OCR can be run on printed or handwritten text, but the results vary depending on the type and quality of text. Handwritten text in block capitals is more likely to work with OCR than non-standardised text or difficult to read writing such as copperplate. Printed or typed text usually has much better results than handwritten. To use OCR you will need high-quality images to run the software on.
These images should meet the following criteria:
-
Be brightly lit and in focus.
-
Have a good contrast between the text and page, for example, black text on a white or light-coloured page.
-
Any text in the image should be straight in the photograph and not skewed.
-
High-resolution images on capture (this cannot be changed after the photo is taken).
-
Stored in a format that keeps the image quality as high as possible such as TIFF files; JPG files are smaller which compress data and lose image quality.
-
Kept in a useable format; OCR programs will accept certain file formats such as JPG, TIFF, PNG or in some cases PDF. It is best to check in advance to ensure you have a useable format for your specific software.
For example, this image of The Student, the University of Edinburgh’s student newspaper, is brightly lit and focused so that all the text is clear and straight-on in the photograph.
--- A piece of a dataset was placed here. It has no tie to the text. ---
DFT results

BaSrGe4P4 (P2/m) | rVV10 | shear modulus (Hill average) 32.13 GPa | Young's modulus (Hill average) 77.67 GPa | energy of mixing from SrGe2P2 and BaGe2P2 in the R-3m structure 2.656 meV/atom | Poisson's ratio (Hill average) 0.209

There is also good contrast between the dark lettering and the lighter page, making it a perfect image to use with OCR software.
All these factors can impact the quality of the OCR produced and influence the accuracy of the text output. A conservation assessment of materials and guidelines for handling them should be made before images are scanned and digitised, either by organisations such as libraries and archives or by individuals in ownership or custody of materials. All imaging and handling should adhere to these guides and the condition of cultural heritage materials should not be compromised when imaging. For example, do not force a tightly bound book spine in order to get a clearer or straighter image; always prioritise the safe handling of materials.
Image processing software used by libraries and archives often have OCR built-in, but it is available in commonly known software such as Adobe Acrobat and Abbyy Finereader and R via Tessaract. The University of Edinburgh provides access to this software and others through the uCreate space on the first floor Main Library in George Square. There are also open software programmes to run your own; see the ‘Programming Historian: OCR and Machine Translation’ lesson to run your own OCR.